Chances are, you’re paying for both cable and Netflix but recent data suggests that more people are doing the latter than the former. Per the Hollywood Reporter, Netflix’s paid subscriber base should surpass 23 million, besting the 22.8 million of leading cable provider Comcast. Sirius XM’s also up there with 20 million subscribers loyal to its satellite radio service.
Even if you’re not a hardcore gadgethead, it’s been hard to ignore the insane proliferation of Netflix’s streaming partnerships. Research firm NPD asserts that 61% of all movies watched online happen via Netflix on 250 devices, including every current video game console.

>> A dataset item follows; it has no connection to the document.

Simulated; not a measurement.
{"material": "Hf0.5Zr0.5O2 with Y on 12.5% of the cation sites and compensating vacancies on 3.12% of the O sites, as a (111) film at +2% biaxial strain", "wanted": "its permittivity, stiffness and piezoelectric constants", "series": ["Hf0.5Zr0.5O2 with 2n Y on cation sites and n anion vacancies, in a cell of 32 formula units, as a (111) film at +2% strain: the number n changes", "Hf0.5Zr0.5O2 with 4 X on cation sites and 2 anion vacancies, in a cell of 32 formula units, as a (111) film at +2% strain: the element X changes", "Hf0.5Zr0.5O2 with 4 Y on cation sites and 2 anion vacancies, in a cell of 32 formula units, as a (111) film: the strain changes", "Fluorite oxides with 4 Y on cation sites and 2 anion vacancies, in a cell of 32 formula units, as a (111) film at +2% strain: the host changes"], "method": "Plane-wave PAW DFT in our DFT code, at 0 K, in a neutral periodic cell of 32 formula units, Hf14Zr14Y4O62, with a smooth cutoff centred at 570 eV (510 in HSE06). Structures were searched with the learned potential PET-MAD, and relaxed on the forces of r²SCAN+rVV10. The cations are in one fixed quasi-random arrangement. Vacancies and guest anions are on the lowest sites that a search of each stress-free phase found. The search for the tetragonal phase leans against forms in which Hf and Zr lose their eighth bond, so such a form can lie lower. The film is a bulk cell with no surfaces, whose plane is held at this strain from the same composition's stress-free polar phase (positive is tensile). It can stretch and shear out of that plane. The other phases are clamped to that plane, each in the lowest of the orientations that fit it best. Values in r²SCAN, PBEsol and LDA are each relaxed again in that functional, on its own lattice. Gaps are between the last filled and the first empty level on four k-points that include Γ, after a search for lower electronic states, and HSE06's are on the r²SCAN+rVV10 structures. Optical permittivities and Born charges are by perturbation theory, on k-points that our DFT code refines. The ions' harmonic response, the stiffness and the Berry phases are by finite differences on the k-point (¼, ¼, ¼).", "definitions": "Permittivities are relative and at fixed strain, stiffnesses are at fixed field, and piezoelectric constants are the proper ones. All are those of one domain, with no part from moving walls, hopping defects or a change of phase. Axes 1, 2 and 3 are x, y and z, which lie along or near each cell's a, b and c. In the polar phase a is the long axis, and c points along the polarisation as counted from the fluorite structure. The tetragonal phase has a cell like the fluorite's, and its fourfold axis is that of its largest shift, which is usually a. d33f is along the normal of the film, with the plane across it clamped. A mean is a third of the trace. Stiffnesses are the slopes of the stress in the strained state, and C13 is that of σ3. The effective polar frequency is that at which one vibration with all the Born charges' strength would give the ions' part of the permittivity. The shifts are means along axis 3, for a field or a strain along it, and linearity is tested only there. Coordinations are Hoppe's effective ones.", "known_errors": ["Mean errors of r²SCAN+rVV10 against measurements at room temperature, with marks that were set beforehand: monoclinic and polar fluorites' static permittivity, 17% on 4 values (mark 25%); bulk yttria-stabilised zirconia's static permittivity, 21% on 4 values (mark 20%) and 44% on 1 change with doping, which misses; doped tetragonal and cubic films' static permittivity, 41% on 6 values (mark 25%), which misses; yttria-stabilised zirconia's optical permittivity, 9% on 1 value (mark 10%).", "For HfO2 and its alloys alone, the sizes were off by these amounts: static permittivity −31 to +145% (8 values).", "For ZrO2 and its alloys alone, the sizes were off by these amounts: static permittivity −11 to +27% (6 values); optical permittivity +9% (1 value).", "Laboratories differ by up to about half on these permittivities. Stiffnesses, piezoelectric constants, strained films and uncompensated vacancies weren't checked against measurements.", "Against denser k-meshes, in one or two doped cells, the semilocal permittivities, stiffnesses and e33 moved by 0.2% at most, and the shears' e by under 2%, but the one k-point splits tetragonal HfO2's two equal principal values by up to 6%.", "In 16 polar cells VASP, along our DFT code's patterns of shifts, differed on average by 2.9% in the ions' part of ε33, 3.7% in e33 and 0.6% in C33.", "In 3 doped hafnias, the standard deviation between two or three quasi-random arrangements was 0 to 2% in the monoclinic phase's mean static permittivity, 1 to 5% in the polar one's, 18 to 39% in the tetragonal one's and 7 to 43% in e33.", "In 5 doped zirconias, the standard deviation between two or three quasi-random arrangements was 0 to 1% in the monoclinic phase's mean static permittivity, 1 to 10% in the polar one's, 2 to 7% in the tetragonal one's and 3 to 32% in e33.", "In 49 random cases, two searches for the structures ended over 2 meV per formula unit apart in 21 of 218 phases, so a lower form may remain."], "doubts": ["Some of these results are doubtful; see the notes after them."], "phases": {"polar orthorhombic (Pca2₁)": {"mean_static_permittivity": {"r²SCAN+rVV10": 30.7, "r²SCAN": 32.5, "PBEsol": 34.4}, "static_permittivity_normal_to_the_film": {"r²SCAN+rVV10": 27.8, "r²SCAN": 30.6, "PBEsol": 30.2}, "static_permittivity_11_22_33": {"r²SCAN+rVV10": [23.8, 28.2, 40.0], "r²SCAN": [23.8, 30.7, 43.1], "PBEsol": [26.3, 30.8, 46.0]}, "mean_optical_permittivity": {"r²SCAN+rVV10": 4.72, "r²SCAN": 4.7, "PBEsol": 5.14}, "e33_C_per_m2": {"r²SCAN+rVV10": -0.39, "r²SCAN": -0.46, "PBEsol": -0.32}, "e31_C_per_m2": {"r²SCAN+rVV10": -1.0, "r²SCAN": -1.82, "PBEsol": -0.95}, "e32_C_per_m2": {"r²SCAN+rVV10": -1.37, "r²SCAN": -1.83, "PBEsol": -1.37}, "e15_C_per_m2": {"r²SCAN+rVV10": 0.09, "r²SCAN": -0.11, "PBEsol": 0.1}, "e24_C_per_m2": {"r²SCAN+rVV10": 0.9, "r²SCAN": 1.05, "PBEsol": 0.95}, "d33f_pm_per_V": {"r²SCAN+rVV10": 3.26, "r²SCAN": 6.08, "PBEsol": 4.1}, "C11_C22_C33_GPa": {"r²SCAN+rVV10": [291, 371, 375], "r²SCAN": [244, 358,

Coincidentally, it’s paid-for exclusivity–a favorite business practice of gaming console manufacturers–that will power Netflix’s future momentum. It’s shelled out big (but undisclosed) bucks for sole streaming rights on the hit Mad Men and backcatalog draws like the entire Star Trek catalogue. But more and more, production entities and networks are holding on to streaming rights, often in a bid to create their own online content destinations and revenue streams. HBO Go plans to exclusively offer the pay channel’s shows when the app launches in a few weeks, but will be locked to those who already pony up for the broadcasts. Still, no matter what fragmentation awaits wth regard to what content you get in what place, it’s impressive to see how Netflix’s roots as a simple rental-by-mail operation gave way to a rapid embrace of digital distribution which has since re-invented its business.